Buying an unsuitable car could seriously damage your pocket. For example, Auto Express publishes a yearly survey of most reliable and unreliable cars on the road, based on a number of criteria. The data is supplied by real drivers, not manufacturers or journalists. Thus we get a real life appraisal from 50,000 UK motorists.

In 2016 the most reliable was the brilliant Tesla, while bottom of the pile was a name which might surprise – Mini. While you’d be pretty lucky to get a brand new Cooper at the age of 17, it’s not uncommon as a second or third-hand car for the new driver. Therefore, despite the lure of those brilliant little hatchbacks, it might be worth digging a little deeper into the history of the motor, before handing over the cash.

This isn’t even taking insurance into account, which is an eye-watering cost for many 17-18 year olds. The worst part of the whole insurance market is that your premium costs will depend on how much of a risk you present, and the decisions taken by insurers are based on information and algorithms that remain secret.

It’s a simple way of putting things, but if the car you drive and the area you live in are more ‘risky’ then your wallet might feel the pinch. Accidents involving young and uninsured drivers continually seem to drive up insurance premiums across the country, by up to 20% in some parts. In that regard, you might want to compare insurance costs even before deciding on a car model.
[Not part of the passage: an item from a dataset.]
[{"form": "[Cr(C₄H₄O₆)(H₂O)₄]⁺", "spin": "quartet", "shape": "octahedral", "donors": {"carboxyl O of C₄H₄O₆": 1, "alcohol O of C₄H₄O₆": 1, "H₂O": 4}, "the_ligands'_movable_protons_are_on": {"alcohol O": 1, "carboxyl O": 1}, "free_energy_above_it_with_no_outer_waters_kJ_per_mol": {"ωB97M-V": 0.1, "PBE0-D3(BJ)": 2.6, "r²SCAN-D4": 3.2, "LC-ωPBE-D3(BJ)": -0.4}}, {"form": "[Cr(C₄H₄O₆)(H₂O)₃]⁺", "spin": "quartet", "shape": "octahedral", "donors": {"carboxyl O of C₄H₄O₆": 2, "alcohol OH of C₄H₄O₆": 1, "H₂O": 3}, "the_ligands'_movable_protons_are_on": {"alcohol O, bound to the centre": 1, "alcohol O": 1}, "free_energy_above_it_with_no_outer_waters_kJ_per_mol": {"ωB97M-V": 2.8, "PBE0-D3(BJ)": 5.4, "r²SCAN-D4": 9.1, "LC-ωPBE-D3(BJ)": -0.9}}], "B3LYP-D4_harmonic_wavenumbers_cm⁻¹": "55 64 74 98 111 115 126 148 153 164 167 184 194 212 228 232 269 277 322 331 362 376 388 396 403 430 444 455 470 481 486 510 564 586 648 661 672 692 696 712 757 759 826 882 916 966 1054 1111 1174 1203 1264 1279 1305 1333 1359 1408 1434 1578 1580 1587 1589 1667 1741 3006 3049 3257 3369 3640 3724 3728 3730 3770 3801 3801 3805", "B3LYP-D4_atoms_Å": "Cr 0.000 0.000 0.000; O -1.691 -0.546 0.775; C -2.336 -1.653 0.630; O -3.394 -1.910 1.210; C -1.749 -2.695 -0.330; O -2.401 -3.942 -0.169; C -0.218 -2.879 -0.158; O 0.483 -1.738 -0.496; C 0.135 -3.410 1.243; O -0.495 -4.508 1.626; O 0.967 -2.891 1.974; H -1.897 -2.309 -1.353; H 0.063 -3.701 -0.845; O -0.494 1.955 0.485; O -0.876 0.324 -1.812; O 0.978 -0.223 1.748; O 1.748 0.773 -0.766; H -3.222 -3.766 0.332; H -1.236 -4.705 0.997; H -1.166 2.078 1.176; H 0.237 2.560 0.699; H -0.555 -0.229 -2.545; H -0.886 1.241 -2.137; H 0.556 0.164 2.534; H 1.095 -1.196 1.927; H 2.560 0.527 -0.290; H 1.919 0.585 -1.705", "its_clusters_with_outer_waters": [{"hydrogen_bonds_given_to_the_outer_waters": 7, "hydrogen_bonds_taken_from_them": 4, "ωB97M-V_charge_on_them_e": 0.42, "B3LYP-D4_bonds_to_the_centre_Å": {"alcohol O of C₄H₄O₆": [1.918], "carboxyl O of C₄H₄O₆": [1.961], "H₂O": [2.001, 2.016, 2.019, 2.053]}, "ωB97M-V_chemical_potential_less_that_with_no_outer_waters_kJ_per_mol": -54.4}], "the_first_cluster's_B3LYP-D4_atoms_Å": "Cr 0.000 0.000 0.000; O -1.939 -0.187 0.223; C -2.727 -1.108 -0.183; O -3.945 -1.122 0.057; C -2.121 -2.260 -0.986; O -3.052 -3.317 -1.135; C -0.821 -2.796 -0.320; O 0.206 -1.873 -0.356; C -1.119 -3.317 1.097; O -2.079 -4.224 1.191; O -0.527 -2.948 2.100; H -1.822 -1.862 -1.971; H -0.538 -3.694 -0.903; O -0.301 1.978 0.458; O -0.254 0.394 -1.961; O 0.389 -0.419 1.918; O 1.983 0.315 -0.212; H -3.931 -2.954 -0.912; H -2.564 -4.288 0.329; H -1.018 2.155 1.128; H 0.494 2.536 0.694; H 0.501 0.134 -2.570; H -0.506 1.331 -2.167; H 0.003 0.138 2.652; H 0.146 -1.360 2.096; H 2.431 0.583 0.639; H 2.186 1.050 -0.855; O 3.169 1.293 1.981; H 4.153 1.252 2.046; H 2.811 1.158 2.894; O -2.423 -1.178 3.979; H -3.067 -0.712 3.397; H -1.961 -1.805 3.398; O -2.238 2.382 2.274; H -2.632 3.262 2.374; H -2.990 1.737 2.261; O 2.083 1.102 4.490; H 1.107 1.030 4.383; H 2.339 0.309 4.985; O -0.645 0.917 3.971; H -1.182 1.593 3.498; H -1.277 0.175 4.143; O 1.729 -0.395 -3.520; H 2.001 -1.207 -3.016; H 2.472 0.221 -3.432; O 2.159 -2.604 -2.008; H 2.996 -2.609 -1.521; H 1.467 -2.346 -1.337; O -1.066 2.960 -2.059; H -0.844 2.902 -1.106; H -0.482 3.647 -2.417; O 2.454 2.505 -1.695; H 1.683 2.657 -2.264; H 2.284 3.048 -0.893; O 1.911 3.391 0.878; H 2.472 2.737 1.374; H 1.917 4.214 1.389; O 5.914 1.180 2.143; H 6.282 0.399 1.699; H 6.343 1.932 1.704; O -4.108 0.380 2.365; H -5.015 0.538 2.668; H -4.186 -0.097 1.504"}], "run_times": ["a search by a learned potential (OrbMol-v2, with a cheap continuum), with single points by B3LYP-D4 in C-PCM water in PySCF, 2 runs (3 to 19 atoms): 18 to 192 s each on 8 vCPUs (AMD EPYC).", "relaxation of the likeliest forms by B3LYP-D4 in C-PCM water, in PySCF, 2 runs (14 to 19 atoms): 79 to 407 s each on 8 vCPUs (AMD EPYC).", "a search by a learned potential (OrbMol-v2, with a cheap continuum), with single points and forces by B3LYP-D4 in C-PCM water in PySCF (19 atoms): 285 s on 8 vCPUs (AMD EPYC).", "relaxation of the likeliest forms by B3LYP-D4 in C-PCM water, in PySCF (3 atoms): 17 s on 4 vCPUs (AMD EPYC).", "vibrations by B3LYP-D4 in C-PCM water, in PySCF (3 atoms): 5 s on 4 vCPUs (AMD EPYC).", "def2-TZVPD single points in PySCF, in four functionals in SMD water, and in ωB97M-V also in C-PCM and a vacuum, 5 runs (3 to 19 atoms): 11 to 579 s each on 4 vCPUs (AMD EPYC).", "vibrations by B3LYP-D4 in C-PCM water, in PySCF, 3 runs (14 to 24 atoms): 124 to 1,857 s each on 16 vCPUs (AMD EPYC, Intel Xeon).", "a search of outer waters by a learned potential (OrbMol-v2, with a cheap continuum), 8 runs (50 to 63 atoms): 605 to 1,339 s each on 32 vCPUs (AMD EPYC, Intel Xeon).", "relaxation with outer waters by B3LYP-D4 in C-PCM water, in PySCF, 6 runs (50 to 55 atoms): 909 to 1,339 s each on 16 vCPUs (AMD EPYC, Intel Xeon).", "vibrations with outer waters by B3LYP-D4 in C-PCM water, in PySCF, 21 runs (50 to 63 atoms): 1,319 to 3,588 s each on 32 vCPUs (AMD EPYC, Intel Xeon).", "def2-TZVPD single points in PySCF, in three functionals in SMD water, 6 runs (50 to 55 atoms): 1,059 to 2,023 s each on 16 vCPUs (AMD EPYC, Intel Xeon).", "a search by a learned potential (OrbMol-v2, with a cheap continuum), with single points by B3LYP-D4 in C-PCM water in PySCF (14 atoms): 129 s on 16 vCPUs (AMD EPYC).", "a search by a learned potential (OrbMol-v2, with a cheap continuum), with single points and forces by B3LYP-D4 in C-PCM water in PySCF, 2 runs (30 atoms): 1,267 to 1,321 s each on 16 vCPUs (AMD EPYC).", "relaxation of the likeliest forms by B3LYP-D4 in C-PCM water, in PySCF, 2 runs (27 to 30 atoms): 774 to 1,790 s each on 16 vCPUs (AMD EPYC, Intel Xeon).", "def2-TZVPD single points in PySCF, in four functionals in SMD water, and in ωB97M-V also in C-PCM and a vacuum, 7 runs (24 to 30 atoms): 766 to 1,960 s each on 8 vCPUs (AMD EPYC, Intel Xeon).", "vibrations by B3LYP-D4 in C-PCM water, in PySCF, 2 runs (27 atoms): 896 to 903 s each on 32 vCPUs (AMD EPYC).", "relaxation with outer waters by B3LYP-D4 in C-PCM water, in PySCF, 2 runs (63 atoms): 1,263 to 1,500 s each on 32 vCPUs (AMD EPYC).", "def2-TZVPD single points in PySCF, in three functionals in SMD water, 2 runs (63 atoms): 1,620 to 2,038 s each on 32 vCPUs (AMD EPYC)."]}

That said, sometimes spur-of-the-moment decisions can make life more exciting. We all make spontaneous choices at times in our life and sometimes they turn out to be the best thing we’ve ever done, if a little fortunate. However, sometimes we’re left kicking ourselves that we didn’t do a little more reading, ask a few more people, or think a little more deeply. With a decision that costs thousands or tens of thousands of pounds, is it worth the risk?